Opening Day will not be the same without one Bob “Rapid Robert” Feller, who passed away three months ago at the age of 92. But you gotta figure that his heavenly spirit will be floating somewhere over Progressive Field at game time. Feller was never one to miss an Opening Day in Cleveland.
One of the old righty's crowning achievements was pitching the only opening day no-hitter in Major League Baseball history. He was so proud of that feat, he hoped it would not be repeated by another pitcher in his lifetime -- a wish that the powers that be have granted him.
In his memory, we conjure up the drama of that cold, windy day in Chicago, almost 71 years ago. Here’s how it went down…

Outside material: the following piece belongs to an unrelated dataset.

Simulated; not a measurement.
{"formula": "MgRuGe2", "space_group": "Cmcm", "property": "electric field gradients and quadrupole couplings", "method": {"name": "r²SCAN", "program": "dft", "known_error": "In our tests on 74 crystals, 83 quadrupole couplings of various elements lay typically 10% from the measured ones, and within 25% four times in five, though small ones can be far off."}, "notes": ["The gradients are for atoms at rest. Vzz is the tensor's principal value of largest size. A coupling is the size of eQVzz/h, for the isotope's tabulated quadrupole moment Q (Stone, IAEA, INDC(NDS)-0833, 2021)."], "caution": "Some of these results are doubtful; see the notes after them.", "values": {"sites": {"Mg": {"Vzz_1e21_V_per_m2": -2.6, "asymmetry": 0.39, "Vzz_axis": "along b (towards a neighbouring Ru)", "isotope": "25Mg", "quadrupole_coupling_size_MHz": 12.5, "highest_NQR_line_MHz": 3.64}, "Ru": {"Vzz_1e21_V_per_m2": 8.65, "asymmetry": 0.2, "isotope": "101Ru", "quadrupole_coupling_size_MHz": 96.2, "highest_NQR_line_MHz": 28.6}, "Ge": {"Vzz_1e21_V_per_m2": -11.4, "asymmetry": 0.27, "isotope": "73Ge", "quadrupole_coupling_size_MHz": 54.0, "highest_NQR_line_MHz": 8.96}}}, "structure": {"cell": {"a": 3.263, "b": 9.833, "c": 7.929}, "sites": [["Mg", "4c", 0, 0.0493, 0.25], ["Ru", "4c", 0, 0.7753, 0.25], ["Ge", "8f", 0, 0.3647, 0.0307]], "relaxed_in": "r²SCAN", "starting_structure": "a calculated one from the Alexandria database"}, "ground_state": {"method": "r²SCAN", "program": "dft", "energy_above_hull_meV_per_atom": 62, "magnetic_order": "none"}, "notes_on_the_results": {"notes": ["At Ru and Ge, a coarser mesh of k-points may change the gradient by up to a quarter, or by 0.04 × 10²¹ V/m² where it is small."]}, "run_times": {"this_property": ["r²SCAN single point with electric field gradients, 2 runs (8 atoms): 13 s (1,500 k-points) and 21 s (3,024 k-points) on 16 vCPUs (AMD EPYC)."]}}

A Miserable Day for Baseball
On April 16, 1940 in old Comiskey Park, a sparse crowd of about 14,000 included Commissioner Kennesaw Mountain Landis, American League President Will Harridge, and Feller’s family visiting from Van Meter, Iowa: father Bill, mother Lena, sister Marguerite.
“Cold [35 to 40 degrees], windy and Norway-gray,” Feller once remembered. “The wind was blowing off the lake, coming in from centerfield. My arm was stiff.”

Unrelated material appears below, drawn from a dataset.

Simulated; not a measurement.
{"series": "Adsorption of WF6 on bixbyite Y₂O₃(111)", "what_changes": "how the surface is ended", "about": "These values are gathered from the members' own records, and the series may have further members that aren't given here. A pair of members is compared in the methods that have both. The methods disagree on it if two put it in opposite orders, each by more than any stated margin, and it's otherwise too close to tell if one is within that margin. Signs are counted likewise. A percentage is null where the mean size is within the margin. Agreement between methods doesn't show that they're right.", "quantities": [{"quantity": "adsorption energy, in eV", "methods_and_checks": ["Plane-wave PAW DFT, with one adsorbate in a periodic slab's cell. A learned potential proposed the poses, r²SCAN+rVV10 relaxed the best, and the other functionals took its lowest structure, which they relaxed again on metals and left as it was elsewhere, so another form may be lower in them. Each value is for the lowest structure found in which the adsorbate stays whole, counted from the clean slab and the free adsorbate, and is negative for binding. A member that reacted in every start has no such value, and is missing. Reactions weren't searched for and no barrier was calculated, so a member with no remark on a lower product may be only metastable too. Members can also differ in their cell, as each one's coverage shows, and unlike surfaces in their slab's thickness and in how fully they're ended."], "members": [{"member": "bare bixbyite Y₂O₃(111)", "note": "0.5 per nm²; W bonded to the surface's O at 1.84 Å; its class is unchecked against measurements", "r²SCAN+rVV10": -3.22, "rev-vdW-DF2": -2.74, "RPBE-D3": -2.38, "HSE06-D3": -3.25, "ωB97M-V": -3.26}, {"member": "fluorinated bixbyite Y₂O₃(111), with 3.1 bridging F per nm²", "note": "0.5 per nm²; W bonded to the surface's O at 1.83 Å; its class is unchecked against measurements", "r²SCAN+rVV10": -2.86, "rev-vdW-DF2": -2.24, "RPBE-D3": -1.6, "HSE06-D3": -2.79, "ωB97M-V": -2.83}, {"member": "hydroxylated bixbyite Y₂O₃(111), with 3.1 bridging OH per nm²", "note": "0.5 per nm²; W bonded to the surface's O at 1.74 Å, with 2 Y–O bonds of the slab opened, reaching below the outermost atoms; its class is unchecked against measurements", "r²SCAN+rVV10": -3.56, "rev-vdW-DF2": -2.95, "RPBE-D3": -2.43, "HSE06-D3": -3.55, "ωB97M-V": -3.61}], "agreement": {"margin": 0.05, "all methods": {"on_each_member's_sign": {"agree": 3, "disagree": 0}, "on_each_pair's_order": {"agree": 2, "disagree": 0, "too_close_to_tell": 1}}, "rev-vdW-DF2 against r²SCAN+rVV10": {"on_each_member's_sign": {"agree": 3, "disagree": 0}, "on_each_pair's_order": {"agree": 3, "disagree": 0}, "mean_difference": 0.57, "mean_absolute_difference_as_percent_of_the_mean_size": 17.7, "mean_absolute_difference_in_changes_between_members_as_percent_of_their_mean_size": 20.0}, "RPBE-D3 against r²SCAN+rVV10": {"on_each_member's_sign": {"agree": 3, "disagree": 0}, "on_each_pair's_order": {"agree": 2, "disagree": 0, "too_close_to_tell": 1}, "mean_difference": 1.08, "mean_absolute_difference_as_percent_of_the_mean_size": 33.5, "mean_absolute_difference_in_changes_between_members_as_percent_of_their_mean_size": 60.0}, "HSE06-D3 against r²SCAN+rVV10": {"on_each_member's_sign": {"agree": 3, "disagree": 0}, "on_each_pair's_order": {"agree": 3, "disagree": 0}, "mean_difference": 0.0167, "mean_absolute_difference_as_percent_of_the_mean_size": 1.1, "mean_absolute_difference_in_changes_between_members_as_percent_of_their_mean_size": 14.3}, "ωB97M-V against r²SCAN+rVV10": {"on_each_member's_sign": {"agree": 3, "disagree": 0}, "on_each_pair's_order": {"agree": 3, "disagree": 0}, "mean_difference": -0.02, "mean_absolute_difference_as_percent_of_the_mean_size": 1.2, "mean_absolute_difference_in_changes_between_members_as_percent_of_their_mean_size": 11.4}}}]}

At 21 years of age, Feller had already won 55 games. He'd posted a 24-9 won-loss record the previous year with a league-leading 246 strikeouts. But his 1940 training camp performance left many fans wondering if he’d lost his stuff.

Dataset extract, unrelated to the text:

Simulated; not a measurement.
{"formula": "BaIr3Zn2", "space_group": "P6/mmm", "property": "magnetic ground state among collinear orders", "method": {"name": "r²SCAN", "program": "dft", "known_error": "On metals with no moment on V to Ni or in an f shell in our tests, it told rightly whether a magnet has a net moment or is an antiferromagnet in 4 of 7, gave moments to 7 of 18 that have no magnetic order, and made weak magnets' moments several times too large. Its competing phases and elements may have used any of our builds. Put on one zero, their energies agreed within 0.13 meV per atom in nine of ten, but about one magnetic run in fifty ended in another state."}, "notes": ["The moments are spins alone, and a site's is that within a sphere whose radius is about 0.4 of its atom's shortest bond.", "The values with spin–orbit coupling rest on a further run, with no atom moved and the spins started along c. All the others leave it out."], "caution": "Some of these results are doubtful; see the notes after them.", "values": {"magnetic_order": "ferromagnetic", "kind_of_order_is_decided_in_this_method": true, "net_moment_μB_per_formula_unit": 0.77, "magnetisation_T": 0.082, "site_moments_μB": {"Ir": 0.26}, "spin_polarisation_at_fermi_level_percent": -57, "with_spin_orbit": {"sizes_of_spin_moments_μB": {"Ir": 0.0}, "net_spin_moment_μB_per_formula_unit": 0.0}, "without_it_on_the_same_k_points": {"sizes_of_spin_moments_μB": {"Ir": 0.29}, "net_spin_moment_μB_per_formula_unit": 0.87}, "list_of_orders": [{"order": "parallel spins", "energy_meV_per_magnetic_atom": 0}, {"order": "no moments", "energy_meV_per_magnetic_atom": 3.6}]}, "structure": {"cell": {"a": 5.549, "c": 4.071}, "sites": [["Ba", "1a", 0, 0, 0], ["Ir", "3g", 0.5, 0, 0.5], ["Zn", "2c", "1/3", "2/3", 0]], "relaxed_in": "r²SCAN", "starting_structure": "a calculated one from the Alexandria database"}, "ground_state": {"method": "r²SCAN", "program": "dft", "energy_above_hull_meV_per_atom": 86}, "notes_on_the_results": {"notes": ["By their coarse meshes of k-points, the list's energies can be several meV off.", "The polarisation is averaged over about 0.1 eV, and is negative since it favours the minority spin.", "DFT often gives a metal weak moments that the real one lacks, so this one's may not be real.", "This is the lowest state found from seven collinear starts. The list's distances and energies, per Ir, are from rougher runs with fewer k-points, on the structure relaxed from parallel spins. With the full k-points, and relaxed only where that promised a gain, the best other state lies 4.0 meV per Ir higher.", "Its states at the Fermi level have no value with spin–orbit coupling, since the ground state and the further runs with it and without it don't all have the same net moment, which may or may not be the coupling's doing.", "The moments vanish in a run with spin–orbit coupling, so the magnetic order that is given may exist only without it."]}}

“I had pitched [the previous] Saturday,” Feller remembered. “I went five innings and gave up about 15 hits and 10 runs, getting ready to open the season. I had a bad spring; I never pitched well in the spring. All the writers were saying, ‘Bob doesn’t have it. He might have a bad year.’”
Feller admitted many times that the '40 opener wasn’t his best game. Struggling to maintain his curveball grip in Comiskey's icy chill, he had severe problems controlling that pitch during the first couple of innings.
The first sign of trouble came in the second inning when the White Sox loaded the bases. First, Tribe centerfielder Roy Weatherly, battling the vicious wind, dropped Taft Wright’s one-out fly ball. It could have been ruled a hit but was scored a two-base error. (Feller always conceded that he got the benefit of the doubt from Ed Burns of the Chicago Tribune, who was the official scorer.) With two out, Feller walked Mike Tresh and the opposing pitcher, Edgar Smith. But then he struck out Bob Kennedy to end the inning.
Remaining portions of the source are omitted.